Dorianne, a prolific writer, has published a chapbook, Superman: The Chapbook (2008), The Poet’s Companion: A Guide to the Pleasures of Writing Poetry (1997) as a co-author with Kim Addonizio, and four other books of poetry: Smoke (BOA Editions, 2000); What We Carry (1994), a finalist for the National Book Critics Circle Award; and Awake (1990), nominated for the San Francisco Bay Area Book Critics Award for Poetry. Her latest full book of poetry, Facts About the Moon (W. W. Norton 2005), won the Oregon Book Award.

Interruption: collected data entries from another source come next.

{"compound": "Zn₄S₃Te", "space_group": "P3m1", "method": "PET-OMAD-S (machine-learned potential)", "bulk modulus K [GPa]": 67}
{"compound": "Ba₂SiSe₅", "space_group": "Cm", "method": "r2SCAN meta-GGA", "bulk modulus K [GPa]": 29}
{"compound": "Ca₄AsTe₂Cl", "space_group": "I4/mmm", "method": "GGA-PBEsol", "bulk modulus K [GPa]": 38}
{"compound": "MgY₃O", "space_group": "Pmmm", "method": "GGA-PBEsol", "bulk modulus K [GPa]": 62}
{"compound": "Sc₃Rh₂Zn", "space_group": "P4/mmm", "method": "MACE-MPA-0 (machine-learned potential)", "bulk modulus K [GPa]": 97}
{"compound": "InS", "space_group": "Pnnm", "method": "PET-OMAD-S (machine-learned potential)", "bulk modulus K [GPa]": 32}
{"compound": "In₂GaNSb₂", "space_group": "P3m1", "method": "GGA-PBEsol", "bulk modulus K [GPa]": 56}
{"compound": "ScPt₅S", "space_group": "P4/mmm", "method": "GGA-PBEsol", "bulk modulus K [GPa]": 205}
{"compound": "Mn₂InGa", "space_group": "P4/mmm", "method": "HSE06 hybrid DFT", "bulk modulus K [GPa]": 67}
{"compound": "CaInAlSe₄", "space_group": "I4̄", "method": "GGA-PBEsol", "bulk modulus K [GPa]": 22}
{"compound": "Sc₂AlSi₂", "space_group": "Immm", "method": "GGA-PBEsol", "bulk modulus K [GPa]": 106}
{"compound": "NiAl₅", "space_group": "I4/mcm", "method": "GGA-PBEsol", "bulk modulus K [GPa]": 102}
{"compound": "Sr2N2H", "space_group": "C2/c", "method": "PET-OMat-S (machine-learned potential)", "bulk modulus K [GPa]": 42}
{"compound": "In4HfO8", "space_group": "C2/m", "method": "HSE06 hybrid DFT", "bulk modulus K [GPa]": 133}
{"compound": "KNa4CuO2Se", "space_group": "P4/mmm", "method": "N12", "bulk modulus K [GPa]": 36}
{"compound": "V₄GaGe", "space_group": "P4/mmm", "method": "GGA-PBEsol", "bulk modulus K [GPa]": 183}
{"compound": "Ca₂IrCuN₂", "space_group": "Pmmm", "method": "PET-OMat-S (machine-learned potential)", "bulk modulus K [GPa]": 104}
{"compound": "LaRuIrB₂", "space_group": "I4̄m2", "method": "PET-OMat-S (machine-learned potential)", "bulk modulus K [GPa]": 126}
{"compound": "CuInSSe", "space_group": "Cc", "method": "PET-OMAD-S (machine-learned potential)", "bulk modulus K [GPa]": 65}
{"compound": "Ta₂Nb₃TiC₆", "space_group": "P3m1", "method": "MACE-MPA-0 (machine-learned potential)", "bulk modulus K [GPa]": 332}
{"compound": "Sr2H2BrI", "space_group": "P4mm", "method": "PET-MAD-S 1.6+D3(BJ) (machine-learned potential)", "bulk modulus K [GPa]": 30}
{"compound": "In₃As₂Sb", "space_group": "I4̄m2", "method": "GGA-PBEsol", "bulk modulus K [GPa]": 51}
{"compound": "SiO2", "space_group": "C2221", "method": "PET-OMAD-S (machine-learned potential)", "bulk modulus K [GPa]": 18, "observed": "SiO2 (amorphous): bulk modulus 37.8 GPa (298 K)"}
{"compound": "HfNbGe₂", "space_group": "Imm2", "method": "GGA-PBEsol", "bulk modulus K [GPa]": 132}
{"compound": "Co₂SbAsTe₂", "space_group": "P2₁", "method": "PET-MAD-S 1.6 (machine-learned potential)", "bulk modulus K [GPa]": 105}
{"compound": "Ta₃C₂", "space_group": "R3̄c", "method": "GGA-PBEsol", "bulk modulus K [GPa]": 299}
{"compound": "Sc4PAsSb2", "space_group": "P2/m", "method": "GGA-PBEsol", "bulk modulus K [GPa]": 84}
{"compound": "Hf₂Pt₃Al", "space_group": "R3̄m", "method": "GGA-PBEsol", "bulk modulus K [GPa]": 213}
{"compound": "Ba₂La₂O₂Se₃", "space_group": "C2/m", "method": "SevenNet-0 (machine-learned potential)", "bulk modulus K [GPa]": 34}
{"compound": "Li₂InGaO₄", "space_group": "I4̄", "method": "GGA-PBEsol", "bulk modulus K [GPa]": 82}
{"compound": "HfRuRhIn", "space_group": "F4̄3m", "method": "GGA-PBEsol", "bulk modulus K [GPa]": 203}
{"compound": "NbMoGe4", "space_group": "C2/m", "method": "PET-OMat-S (machine-learned potential)", "bulk modulus K [GPa]": 140}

I began the interview by asking questions about her process and her work in general. I see her poetry in the same vein as that of Billy Collins, characterized by elegant yet simple language. My opinion aside, I asked her to describe her poetry to someone who may not be familiar with it, and she said, “I guess you could say I’m a free verse narrative poet, but that is so dry and lifeless. I write about life, significant moments that rise up from all the ordinary moments, and begin to sing: Pay attention!”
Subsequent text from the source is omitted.